• **Prompt A**: What date and time does the email about disabling WAL logging carry in its header?
• **Prompt B**: Check each statement against the email about disabling WAL logging, answering yes or no and quoting the words that decide it: (i) the email is addressed to Michael Paquier; (ii) the list given for the email is pgsql-hackers; (iii) the quoted message from Simon Riggs supports committing the patch as it stands.

• **Page text**:
RE: Disable WAL logging to speed up data loading

From: "tsunakawa(dot)takay(at)fujitsu(dot)com" <tsunakawa(dot)takay(at)fujitsu(dot)com>
To: 'Simon Riggs' <simon(at)2ndquadrant(dot)com>
Cc: Michael Paquier <michael(at)paquier(dot)xyz>, "osumi(dot)takamichi(at)fujitsu(dot)com" <osumi(dot)takamichi(at)fujitsu(dot)com>, Kyotaro Horiguchi <horikyota(dot)ntt(at)gmail(dot)com>, "sawada(dot)mshk(at)gmail(dot)com" <sawada(dot)mshk(at)gmail(dot)com>, "masao(dot)fujii(at)oss(dot)nttdata(dot)com" <masao(dot)fujii(at)oss(dot)nttdata(dot)com>, "laurenz(dot)albe(at)cybertec(dot)at" <laurenz(dot)albe(at)cybertec(dot)at>, "ashutosh(dot)bapat(dot)oss(at)gmail(dot)com" <ashutosh(dot)bapat(dot)oss(at)gmail(dot)com>, "pgsql-hackers(at)lists(dot)postgresql(dot)org" <pgsql-hackers(at)lists(dot)postgresql(dot)org>
Subject: RE: Disable WAL logging to speed up data loading
Date: 2021-01-01 03:51:26
Message-ID: TYAPR01MB2990E9EDA7F5CD0F88959B37FED50@TYAPR01MB2990.jpnprd01.prod.outlook.com
Views: Raw Message | Whole Thread | Download mbox | Resend email
Thread:
Lists: pgsql-hackers

From: Simon Riggs <simon(at)2ndquadrant(dot)com>
> Agreed, it is a footgun. -1 to commit the patch as-is.

• **Data provided**:
Computed values

With vdW-DF2, we obtain for HNEt2 adsorbed on TiN(111), with a full layer of NH in the places of the next N (coverage 1.08 per nm², intact) (remark: not checked against measurements; an idealized termination) an adsorption energy (negative if bound) of -0.46 eV. With HSE06 on r2SCAN+rVV10 geometries, we obtain for wurtzite AlN co-doped with Ca (16.7% of cation sites) and Hf (16.7% of cation sites) ((0001) film at 0% biaxial strain, one quasi-random Al32Ca8Hf8N48 cell) (remark: this method missed its lab check) a calculated band gap (counting any defect levels) of 2.94 eV. With HSE06 on r2SCAN geometries, we obtain for an H atom (neighbours Zn at 1.69 Å (which has 4 O), In at 1.94 Å (5 O); nearest O at 2.39 and 2.48 Å) at an O vacancy holding one H (charge 0; as H on metal; the missing O was bonded to 1 In, 1 Ga and 1 Zn; nearest metals Zn at 1.7 Å, In at 2.1 Å, Ga at 2.5 Å, Zn at 3.2 Å and Zn at 3.5 Å) in amorphous InGaZnO4 (cooled at 270 K/ps) (remark: a learned potential made the glass; this form is never the stable one in HSE06) a net s spin on the atom (in its PAW sphere) of 0.002 electrons. With rev-vdW-DF2, we obtain for monoclinic copper difluoride (space group P21/c) (remark: not checked against measurements; open d shells are described poorly without a U) a harmonic enthalpy of formation at 298 K (from solid Cu and F2 gas at 1 bar) of -1.576 eV/atom. Calculations on a shorted metal-ferroelectric-metal structure of Pca2_1 Hf0.5Zr0.5O2(111) with Ru(0001) as top and bottom electrodes (6 cation planes thick, ordered alloy, hcp Ru strained to fit the film, abrupt single-domain model, polarization counted from cubic fluorite, with 1 O added for each outermost cation at its top interface, polarized away from the top interface) with PBEsol on r2SCAN+rVV10 geometries (remark: not checked against measurements) yield an out-of-plane electric field in the film (negative if it opposes the polarization) of -3.2 MV/cm. Calculations on the gas-phase electron-impact dissociative ionization Re(NH2) + e⁻ → NH2⁺ + Re + 2e⁻ with B2GP-PLYP-D3(BJ)//ωB97X-D3(BJ) (remark: not checked against measurements) yield a thermochemical threshold energy at 0 K of 13.74 eV. With harmonic transition-state theory on RPBE//rev-vdW-DF2, we obtain for the reaction HCN* → CH* + N* on Al-terminated θ-CuAl2(001) (remark: the surface itself rearranges) a log10 of the forward rate constant in s⁻¹ (200 °C) of 2.9, a log10 of the forward rate constant in s⁻¹ (300 °C) of 4.7 and a log10 of the forward rate constant in s⁻¹ (400 °C) of 6.0. With RPBE, we obtain for the Σ57 (227)[1-10] symmetric tilt grain boundary in fcc Al (remark: the same calculation in r2SCAN missed its lab check) a grain boundary energy of 0.349 J/m². Calculations on H2 on the bare rhodium (111) surface (coverage 1.01 per nm², reacted: split into 2 × H (on Rh), 1 H-H bond opened) with rev-vdW-DF2 (remark: the same calculation in r2SCAN+rVV10 missed its lab check; other products may be lower) yield a reactive adsorption energy from the gas (negative if exothermic) of -1.03 eV. With scalar-relativistic r2SCAN, we obtain for an isolated pair of neutral Zn and I atoms (lowest electronic state found, spin-unrestricted) a net number of unpaired spins (0.7 Å apart) of 1, a net number of unpaired spins (0.8 Å apart) of 1, a net number of unpaired spins (0.9 Å apart) of 1, a net number of unpaired spins (1 Å apart) of 1, a net number of unpaired spins (1.1 Å apart) of 1 and a net number of unpaired spins (1.2 Å apart) of 1. Calculations on a neutral Kr atom interacting with a neutral Ag atom in vacuum (lowest electronic state found, head-on collision, by centre-of-mass energy) with scalar-relativistic MP2 (remark: not checked against measurements) yield a distance of closest approach (at 1 eV) of 2.290 Å, a distance of closest approach (at 3 eV) of 2.000 Å, a distance of closest approach (at 10 eV) of 1.701 Å, a distance of closest approach (at 30 eV) of 1.433 Å, a distance of closest approach (at 100 eV) of 1.147 Å and a distance of closest approach (at 300 eV) of 0.911 Å. With RPBE//rev-vdW-DF2, we obtain for the reaction iPr-dad* → CH3CH(CH3)NCHCNCH(CH3)CH3* + H* on Co/Si-terminated CoSi(100) (iPr-dad: 1,4-diisopropyl-1,4-diazabutadiene) an activation barrier from the adsorbed reactant of 0.59 eV and an energy of the transition state relative to the gas-phase reactant of 0.06 eV.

Within PBE, Li2Be2GeS (space group P4mm) is found to have an effective mass of electrons of 0.56 mₑ.

Within MS2, LaYH6O6 (space group P-6) (under biaxial strain of +2.4% in the (0001) plane, other dimensions fixed) is found to have an effective mass of electrons of 0.58 mₑ.

WGeO4 (space group Pnna) ((010) in-plane biaxial strain of -1%) was studied in PBE, where its effective mass of electrons equals 1.84 mₑ.

WMo3S4Se4 (space group Pm) (+1% biaxial strain in the (001) plane) was studied in PBE, where its effective mass of electrons equals 0.66 mₑ.

ordered Hf0.5Zr0.5O2 (space group Cmmm) ((001) in-plane biaxial strain of +0.5%) was studied in PBEsol (remark: doubtful), where its effective mass of electrons equals 0.86 mₑ.

ordered W0.5Mo0.5Te2 (space group P-6m2) ((0001) in-plane biaxial strain of -0.75%) was studied in LDA, where its effective mass of electrons equals 0.44 mₑ.

Within vdW-DF2, Ba3TiO5 (space group I4/mcm) (+1% biaxial strain in the (110) plane, other dimensions held) is found to have an effective mass of electrons of 1.50 mₑ.

Within PBE, SnWO5 (space group Pmn2_1) is found to have an effective mass of electrons of 0.73 mₑ.

Within PBE, FeGa3 (space group P42/mnm) is found to have an effective mass of electrons of 1.11 mₑ.

Within PBE, NaCuO (space group I4/mmm) ((100) in-plane biaxial strain of -1.5%) is found to have an effective mass of electrons of 0.62 mₑ.

Within LDA, chalcopyrite beryllium silicon nitride (+1.6% uniaxial deformation along [001]) is found to have an effective mass of electrons of 0.38 mₑ.

Within r2SCAN, In4GaAlN6 (space group Cm) (-1.2% uniaxial deformation along [100]) is found to have an effective mass of electrons of 0.11 mₑ.

Within r2SCAN+D3(BJ), Sn7ZnO8 (space group Pmm2) ((001) in-plane biaxial strain of -1%) is found to have an effective mass of electrons of 0.42 mₑ.

BaMgF2Br2 (space group Cm) was studied in RPBE, where its effective mass of electrons equals 0.43 mₑ.

ZrMoO5 (space group Pm) ((010) in-plane biaxial strain of +1%) was studied in PBE (remark: doubtful: the k-points may have missed a band edge, or a crossing of bands), where its effective mass of electrons equals 0.72 mₑ.

Within PBEsol, CsCu2I3 (space group Cmcm) ((010) in-plane biaxial strain of +0.75%) is found to have an effective mass of electrons of 0.25 mₑ.

zirconium(IV) silicate (space group P-42_1m) (pressure: 2.5 GPa) was studied in r2SCAN (remark: doubtful), where its effective mass of electrons equals 2.69 mₑ.

Within PBEsol, Cd2HgF6 (space group P-3m1) is found to have an effective mass of electrons of 0.37 mₑ.

Within PBEsol+U, ZrSnO4 (space group Pc) is found to have an effective mass of electrons of 0.54 mₑ.

Pb2BiNbO6 (space group Pmm2) (same cell size and shape as Ba2BiNbO6) was studied in PBE, where its effective mass of electrons equals 0.46 mₑ.

rock-salt strontium monotelluride (space group Fm-3m) (under biaxial strain of +3% in the (001) plane, other dimensions fixed) was studied in SCAN (remark: doubtful), where its effective mass of electrons equals 0.38 mₑ.

Within LDA, CdZn3S2Te2 (space group P-4m2) (under biaxial strain of +1.6% in the (001) plane, other dimensions fixed) is found to have an effective mass of electrons of 0.09 mₑ.

cubic hafnium(IV) oxide was studied in revPBE, where its effective mass of electrons equals 0.85 mₑ.

Within PBE, InAlO3 (space group R32) ((10-10) in-plane biaxial strain of -3.6%) is found to have an effective mass of electrons of 0.27 mₑ.

InHgAsS3 (space group Cc) (+0.75% biaxial strain in the (001) plane) was studied in PBE (remark: doubtful), where its effective mass of electrons equals 0.64 mₑ.

Within PBEsol, CdZn4SSe4 (space group Imm2) (+2.4% shear, axes [001] and [100]) is found to have an effective mass of electrons of 0.09 mₑ.

Within PBE, KLiH2Te2 (space group Pm) (-0.8% uniaxial deformation along [001]) is found to have an effective mass of electrons of 0.54 mₑ.

La2YScO6 (space group Amm2) was studied in r2SCAN, where its effective mass of electrons equals 1.04 mₑ.

SrSnS3 (space group Pnma) (+1.5% uniaxial strain along [100]) was studied in PBE, where its effective mass of electrons equals 0.56 mₑ.

Within PBEsol, Sr3HfZr2O9 (space group P4/mmm) (+1% uniaxial deformation along [001]) is found to have an effective mass of electrons of 0.49 mₑ.

vacancy-ordered double perovskite cesium hexachlorotellurate(IV) (-0.5% uniaxial deformation along [110]) was studied in PBEsol (remark: doubtful), where its effective mass of electrons equals 0.61 mₑ.

bismuth tungsten oxide (space group Aea2) was studied in PBEsol (remark: doubtful), where its effective mass of electrons equals 1.56 mₑ.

• **Exercise response A**: 2021-01-01 03:51:26

• **Exercise response B**:
(i) No: "To: 'Simon Riggs'"
(ii) Yes: "Lists: pgsql-hackers"
(iii) No: "-1 to commit the patch as-is."